**How to complete this task**
Return, exactly and in full, the lines of the records below starting at the one with "(r2SCAN) & -0.25 \\" and ending at the one with "We ran r2SCAN+rVV10", and no other lines.

☆ ☆ ☆ ☆ ☆ ☆ ☆

Computed values

I4/m Hf5Te4(110) on I41/a SrMoO4(001) by r²SCAN+rVV10 with HSE06 band edges (remark: this method failed a lab check: a barrier's change between two metals on one substrate) => n-type Schottky barrier 0.55 eV, p-type Schottky barrier 4.63 eV
NiGa on AlAs(001) by r²SCAN with HSE06 band edges (remark: this method failed a lab check: a barrier's change between two contacts on one III–V crystal; this method failed a lab check: a barrier's change between two nitrides or other such compounds on Si or Ge) => n-type Schottky barrier 0.94 eV, p-type Schottky barrier 1.05 eV
cubic Pd$_3$Sn(110) contact to tetragonal ZnSnAs$_2$(110) by r²SCAN+rVV10 with HSE06 band edges (remark: this method failed a lab check: a barrier's change between two metals on one substrate) => n-type Schottky barrier 0.35 eV, p-type Schottky barrier 0.29 eV
hexagonal TaSi$_2$(0001) contact to trigonal CaMg$_2$Sb$_2$(0001) by r²SCAN+rVV10 with HSE06 band edges (remark: this method failed a lab check: a barrier's change between two metals on one substrate) => n-type Schottky barrier 0.56 eV, p-type Schottky barrier 0.61 eV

Computed values

formula & symmetry & functional & formation energy per atom [eV per atom] \\
\hline
GeNbCl8 & Cmmm & r2SCAN+rVV10 & -1.37 \\
chalcopyrite BeSnAs$_{2}$ & - & DFT (r2SCAN) & -0.25 \\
We ran LDA on cubic perovskite BaO<sub>3</sub>Ti (remark: doubtful) and found that its directional harmonic mean hole mass ⟨1/m<sub>h</sub>*⟩⁻¹ is 1.118 m_e.
We ran r2SCAN+rVV10 on high-temperature La<sub>2</sub>O<sub>6</sub>W (-2.25% isotropic strain within the (001) plane) (remark: doubtful) and found that its directional harmonic mean hole mass ⟨1/m<sub>h</sub>*⟩⁻¹ is 2.347 m_e.
We ran r2SCAN on BeSe [P63/mmc] and found that its directional harmonic mean hole mass ⟨1/m<sub>h</sub>*⟩⁻¹ is 0.393 m_e.
When 6H-SiC [P63mc] (+3.6% shear strain between [11-20] and [1-100]) is calculated with PBEsol, the directional harmonic mean hole mass ⟨1/m<sub>h</sub>*⟩⁻¹ is 0.655 m_e, the strain energy is 7.925 meV atom⁻¹ and the tangential stress is 6.767 GPa. As measured, SiC (6H, P63mc) has a hole mass of 1 m_e (p-type, Hall measurements).
When α-BiFeO<sub>3</sub> (sheared by +5.4% between the [0001] and [11-20] axes) is calculated with HSE06 (remark: doubtful: two programs disagree under PBEsol), the directional harmonic mean hole mass ⟨1/m<sub>h</sub>*⟩⁻¹ is 1.598 m_e.
We ran r2SCAN on NO<sub>2</sub>ScZr [No. 24] and found that its directional harmonic mean hole mass ⟨1/m<sub>h</sub>*⟩⁻¹ is 0.988 m_e.
When Cu<sub>2</sub>NaS<sub>4</sub>V [No. 111] (uniaxial [110] strain of -1.2%) is calculated with r2SCAN (remark: doubtful), the directional harmonic mean hole mass ⟨1/m<sub>h</sub>*⟩⁻¹ is 0.823 m_e.
We ran rSCAN on α-O<sub>5</sub>V<sub>2</sub> [No. 59] and found that its directional harmonic mean hole mass ⟨1/m<sub>h</sub>*⟩⁻¹ is 2.508 m_e.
Calculated properties

- amorphous form of InGaZnO<sub>4</sub>, Ga atom (bonded to 5 O at 1.89 to 2.13 Å), defect-free, melt-quenched sample 5: r2SCAN with semicore states (remark: such values missed their lab check; a learned potential made the glass) ⁷¹Ga quadrupole coupling C_Q (eQV_zz/h) -21.6 MHz
- amorphous In-Ga-Zn-O (In:Ga:Zn = 4:2:3), Ga atom (bonded to 4 O at 1.83 to 1.89 Å), defect-free, melt-quenched sample 5: HSE06 on r2SCAN geometries (remark: such values missed their lab check; a learned potential made the glass) ⁷¹Ga quadrupole coupling C_Q (eQV_zz/h) -14.0 MHz
- amorphous form of Ga<sub>2</sub>O<sub>3</sub>, Ga atom (bonded to 5 O; 3.48 Å from the defect) at an O vacancy holding two H (charge +2; as one H on metal and a hydroxyl; the missing O was bonded to 3 Ga; nearest metals Ga at 1.8 Å, Ga at 1.9 Å, Ga at 2.4 Å, Ga at 3.1 Å and Ga at 3.5 Å): HSE06 on r2SCAN geometries (remark: such values missed their lab check; a learned potential made the glass) ⁷¹Ga quadrupole coupling C_Q (eQV_zz/h) -17.2 MHz
- amorphous In-Ga oxide (In:Ga = 1:1), Ga atom (bonded to 5 O at 1.85 to 2.01 Å), defect-free, quenched sample 2: r2SCAN with semicore states (remark: such values missed their lab check; a learned potential made the glass) ⁷¹Ga quadrupole coupling C_Q (eQV_zz/h) -17.4 MHz
- amorphous In-Ga-Zn oxide (In:Ga:Zn = 1:2:1), Ga atom (bonded to 4 O at 1.79 to 1.90 Å), defect-free, quenched sample 4: HSE06 on r2SCAN geometries (remark: such values missed their lab check; a learned potential made the glass) ⁷¹Ga quadrupole coupling C_Q (eQV_zz/h) -17.7 MHz
- amorphous In-Ga-Zn-O (In:Ga:Zn = 2:2:1), Ga atom (bonded to 4 O at 1.82 to 1.92 Å), defect-free, melt-quenched sample 5: LAK on r2SCAN geometries (remark: such values missed their lab check; a learned potential made the glass) ⁷¹Ga quadrupole coupling C_Q (eQV_zz/h) -19.4 MHz
- amorphous In-Ga-Zn oxide (In:Ga:Zn = 1:3:2), Ga atom (bonded to 4 O; 3.95 Å from the defect) at interstitial H (charge +1; as a hydroxyl; nearest metals Ga at 2.4 Å, Zn at 2.5 Å, Ga at 2.9 Å, In at 3.0 Å and In at 3.0 Å): r²SCAN (remark: such values missed their lab check; a learned potential made the glass) ⁷¹Ga quadrupole coupling C_Q (eQV_zz/h) 18.0 MHz, η<sub>Q</sub> 0.74
- amorphous indium gallium oxide with an atomic In:Ga ratio of 3:1, Ga atom (bonded to 5 O; 4.00 Å from the defect) at interstitial H (charge +1; as a hydroxyl; nearest metals Ga at 2.4 Å, In at 2.5 Å, Ga at 2.5 Å, In at 2.6 Å and In at 3.3 Å): LAK on r2SCAN geometries (remark: such values missed their lab check; a learned potential made the glass) ⁷¹Ga quadrupole coupling C_Q (eQV_zz/h) -14.7 MHz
{"compound": "cesium radium bismuth oxide CsRa2BiO5", "space_group": "No. 71", "method": "r2SCAN", "electron density of states mass [m_e]": 0.59, "effective density of conduction states at 300 K [per cm³]": 1.1e+19, "distance to the next conduction band [eV]": 2.51, "hole mass [m_e]": 2.5, "hole density of states mass [m_e]": 5.5, "effective density of valence states at 300 K [per cm³]": 3.2e+20}
{"compound": "Na3Ca4(PO4)3(TeO3)", "space_group": "No. 173", "method": "r2SCAN", "calculated least direct gap [eV]": 5.27, "calculated band gap with spin-orbit coupling [eV]": 5.26}
{"compound": "La3SnTe2", "space_group": "Immm", "method": "r2SCAN+rVV10", "bulk modulus [GPa]": 56}
{"compound": "cerium nickel scandium selenide CeNiScSe3", "space_group": "No. 63", "method": "r2SCAN", "electrons per atom (filled shells, Se 4p)": 4.6, "band centre from the Fermi level (filled shells, Se 4p) [eV]": -4.38}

r2SCAN run on orthorhombic zirconium molybdate finished: longest distance from O to its first shell of neighbours = 2.051 Å
PET-MAD-S 1.6 (machine-learned potential) run on Au3Cu5 in Cmmm, #65, at p = 6 GPa finished: lowest optical phonon at the zone centre (negative if imaginary) = 65.36 cm⁻¹
PBEsol run on TaCuSi2 in P4/nmm, #129 finished: volume = 14 Å³ per atom
r2SCAN run on CaAuInGa in C2/m, #12, at p = 4.5 GPa finished: longest distance from Ga to its first shell of neighbours = 3.012 Å, change in volume = -5.523 %
r2SCAN run on Sn2TaNbO7 in Cm, #8, uniaxial [001] strain of +3%, laterally clamped (remark: doubtful: two programs disagree under PBEsol) finished: longest distance from Sn to its first shell of neighbours = 2.731 Å
PET-OMat-S (machine-learned potential) run on KLi2SbSe4 in I-42m finished: elastic constant C44 = 10.87 GPa, Poisson's ratio (Hill average) = 0.299, longitudinal speed of sound in a polycrystal = 3.017 km/s, transverse speed of sound in a polycrystal = 1.614 km/s, elastic Debye temperature = 175.7 K
PBEsol run on Mg3Er in Fm-3m (remark: without LO-TO splitting) finished: highest zone-center phonon = 228 cm⁻¹
PBEsol run on HfZn2 in P-3m1, #164 finished: formation energy = -0.1 eV per atom
CHGNet 0.3.0 (machine-learned potential) run on niobium arsenide in I41md, #109, biaxially strained by -1% in the (110) plane (remark: without LO-TO splitting) finished: highest zone-center phonon = 173 cm⁻¹; vs experimental value: unstrained NbAs (non-centrosymmetric body-centred tetragonal (NbAs type), I41md): highest zone-centre phonon 268.2 cm⁻¹ (single crystal, 300 K, polarized micro-Raman)
LDA run on Nb6PtAu in Pm-3, #200 finished: density of states within about 0.4 eV of the Fermi level = 1.064 states/eV per atom, energy of mixing from Nb3Pt and Nb3Au in the Pm-3n structure = -4.282 meV/atom
PBEsol run on Pd2Au3In3 in P-62m, #189 finished: elastic constant C33 = 138.9 GPa, elastic constant C44 = 49.83 GPa, Poisson's ratio (Hill average) = 0.347, longitudinal speed of sound in a polycrystal = 3.751 km/s, transverse speed of sound in a polycrystal = 1.814 km/s, elastic Debye temperature = 231.5 K
HSE06+D3(BJ) run on scandium oxychloride in Pmmn, #59 finished: volume = 18 Å³ per atom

☆ ☆ ☆ ☆ ☆ ☆ ☆

**Finished task**
chalcopyrite BeSnAs$_{2}$ & - & DFT (r2SCAN) & -0.25 \\
We ran LDA on cubic perovskite BaO<sub>3</sub>Ti (remark: doubtful) and found that its directional harmonic mean hole mass ⟨1/m<sub>h</sub>*⟩⁻¹ is 1.118 m_e.
We ran r2SCAN+rVV10 on high-temperature La<sub>2</sub>O<sub>6</sub>W (-2.25% isotropic strain within the (001) plane) (remark: doubtful) and found that its directional harmonic mean hole mass ⟨1/m<sub>h</sub>*⟩⁻¹ is 2.347 m_e.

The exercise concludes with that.